Bologna, the city of food. You can guess what the first thing we did was when we arrived at our apartment. Dropped the bags and right away went for the famous spaghetti alla bolognese. And I can tell you, they were superb! The “summer body” term has a completely different meaning for me now…
I can talk about all the amazing food, drinks, architecture and people all day long (the best thing for this is to follow me on Instagram) but let’s get to what I am actually doing this summer – apart from getting fat.
CINECA and Galileo Supercomputer
My Summer of HPC project focuses on visualizing a HPC system’s energy load at the CINECA facility. In less cryptic words, we monitor a lot of metrics regarding the whole HPC system starting from the core counters to temperatures and cooling of the whole room where the supercomputers are.
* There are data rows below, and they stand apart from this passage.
Computed values

[HISS] wurtzite GaN (P63mc), In on Ga's site next to a vacancy of N, net spin 1 μB at charge +2 and 0 μB at charge +1 (remark: such values missed their lab check): vertical emission energy for recombination of a conduction band electron with the defect in charge state +2 = 2.65 eV, vertical photoionization energy for hole emission from charge state +2 = 1.41 eV
[HISS] 4H-SiC (P63mc), magnesium replacing silicon (MgSi), Si_k site, net magnetic moment 2 μB when the charge is 0 and 1 μB when it is -1 (remark: such values missed their lab check): vertical emission energy for recombination of a conduction band electron with the defect in charge state 0 = 2.32 eV, vertical photoionisation energy for electron release from charge state -1 = 3.18 eV, vertical emission energy for radiative hole capture at charge state -1 = 0.50 eV, vertical photoionization energy for hole emission from charge state 0 = 1.36 eV
[HISS] beta-Si3N4 (P63/m), magnesium–vacancy complex (MgSi–VN), N site with Si coordination number 3 and average bond distance 1.73 Å, supercell moment 1 μB for charge 0, 0 μB for charge -1 (remark: one charge is never the lowest (negative U); such values missed their lab check): vertical emission energy for recombination of a conduction band electron with the defect in charge state 0 = 3.03 eV, vertical photoionization energy for hole emission from charge state 0 = 3.60 eV
[DD-r²SCAN] alpha-quartz SiO2 (P3221), phosphorus–vacancy complex (PSi–VO), overall spin moment 0 μB when the defect charge is +3, 1 μB when it is +2, metastable arrangement when it is +3 (remark: the pair isn't bound at some charges; an unsure charge correction; such values missed their lab check): vertical emission energy for recombination of a conduction band electron with the defect in charge state +3 = 5.27 eV, vertical photoionization energy for hole emission from charge state +3 = 5.31 eV
[HISS] m-HfO2, sulfur replacing oxygen (SO), O site with Hf coordination number 3 and average bond distance 2.08 Å, supercell moment 1 μB for charge +1, 0 μB for charge 0 (remark: it has rearranged away from the named sites; one charge is never the lowest (negative U); such values missed their lab check): vertical emission energy for recombination of a conduction band electron with the defect in charge state +1 = 2.98 eV, vertical photoionisation energy for electron release from charge state 0 = 5.70 eV
[DD-r²SCAN] HfZrO4 (Pc), copper replacing hafnium (CuHf), total magnetic moment 2 μB for q = -1 and 1 μB for q = -2 (remark: such values missed their lab check): vertical emission energy for recombination of a conduction band electron with the defect in charge state -1 = 3.44 eV, vertical photoionisation energy for electron release from charge state -2 = 5.49 eV
[DD-r²SCAN] InGaZnO4 (P2/m), selenium replacing oxygen (SeO), cation-ordered structure, O site coordinated by 2 Ga + 2 Zn, average distance 2.03 Å, total magnetic moment 1 μB for q = +3 and 0 μB for q = +2, metastable configuration for q = +3 (remark: one charge is never the lowest (negative U); such values missed their lab check): vertical emission energy for recombination of a conduction band electron with the defect in charge state +3 = 2.28 eV, vertical photoionization energy for hole emission from charge state +3 = 1.80 eV
[DD-r²SCAN] corundum (Al2O3), calcium replacing aluminum (CaAl), total magnetic moment 1 μB for q = 0 and 0 μB for q = -1 (remark: such values missed their lab check): vertical emission energy for recombination of a conduction band electron with the defect in charge state 0 = 6.32 eV, vertical photoionisation energy for electron release from charge state -1 = 9.64 eV, vertical emission energy for radiative hole capture at charge state -1 = 0.51 eV, vertical photoionization energy for hole emission from charge state 0 = 3.83 eV
[DD-r²SCAN] β-Ga2O3, arsenic replacing oxygen (AsO), at the O site with 3 Ga neighbors (average distance 1.91 Å), spin moment 0 μB in the +1 charge state and 1 μB in the 0 charge state, with the +1 charge state in a metastable structure (remark: a lower electronic state was found; one charge is never the lowest (negative U); the host also self-traps holes; such values missed their lab check): vertical emission energy for radiative hole capture at charge state 0 = 1.64 eV
[r²SCAN] Si-I, hydrogen interstitial (H_i), total magnetic moment 0 μB for q = +1 and 1 μB for q = 0 (remark: one charge is never the lowest (negative U); such energies were too low in their lab check): vertical emission energy for recombination of a conduction band electron with the defect in charge state +1 = 0.12 eV, vertical photoionisation energy for electron release from charge state 0 = 0.19 eV, vertical emission energy for radiative hole capture at charge state 0 = 0.58 eV, vertical photoionization energy for hole emission from charge state +1 = 0.65 eV
[HSE] A-type La2O3, manganese replacing lanthanum (MnLa), overall spin moment 3 μB when the defect charge is +1, 4 μB when it is 0, metastable arrangement when it is 0 (remark: one charge is never the lowest (negative U); such energies were too low in their lab check): vertical emission energy for recombination of a conduction band electron with the defect in charge state +1 = 1.91 eV, vertical photoionisation energy for electron release from charge state 0 = 5.03 eV
[HSE] m-ZrO2, zirconium vacancy (VZr), overall spin moment 1 μB when the defect charge is -1, 0 μB when it is -2, metastable arrangement when it is -1 (remark: one charge is never the lowest (negative U); such energies were too low in their lab check): vertical emission energy for recombination of a conduction band electron with the defect in charge state -1 = 1.62 eV, vertical photoionisation energy for electron release from charge state -2 = 4.75 eV
[HSE] diamond-cubic Ge (Fd-3m), substitutional rhenium impurity (ReGe), total magnetic moment 1 μB for q = 0 and 0 μB for q = -1 (remark: such energies were too low in their lab check): vertical emission energy for recombination of a conduction band electron with the defect in charge state 0 = 0.62 eV, vertical photoionisation energy for electron release from charge state -1 = 0.72 eV, vertical emission energy for radiative hole capture at charge state -1 = 0.07 eV, vertical photoionization energy for hole emission from charge state 0 = 0.17 eV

Currently, we are working on the Galileo supercomputer – which is the 281st most powerful supercomputer in the world, and we are monitoring only about an eighth of its nodes (64 of 516).
Now we get to the more technical and interesting part.
The metrics we measure are of several types, i.e. environmental metrics (mainly temperatures in different places and levels), performance metrics (such as core loads, instructions per second) and many others. Actually, there are more than 50 metrics which are being monitored right now. All these are usually measured every 2 – 10 seconds and are sent via the MQTT protocol to a database cluster which stores it for 2 weeks. You may ask why store these for such small amount of time? The answer is simple. There is a lot of data. Each day the system produces around 60 GB of data. That is a lot of data to store and keep in the long run.
Now that we have all the data, what should we do with them? Visualize them of course! Here’s where I come in as the savior. I am creating a web application that takes the data and shows it in consumable format, mainly charts or as one single number. Of course, I am not showing all the gigabytes of data we have, only a very small portion of them which is usually defined by the job that runs on Galileo. This way it can show in a couple of different scenarios. A programmer is more interested in how their program performs and a system administrator cares about the temperatures and loads. This gives us an uneasy task of deciding what data should be shown.
All of this will eventually be displayed in a sexy interactive 3D model of the Galileo supercomputer. The good folks from CINECA already did the boring part, and the model is prepared for me to play with and still, everything will be in a browser. So once you run a job on Galileo you can actually see the physical position of the nodes on which it runs, how it behaves and how it influences, e.g., temperatures and power consumption of the nodes. Cool, huh?
In the long run, this web application can help people around HPC to realize how much energy and resources is needed to run their applications and make them focus more on the energy impact of their doings.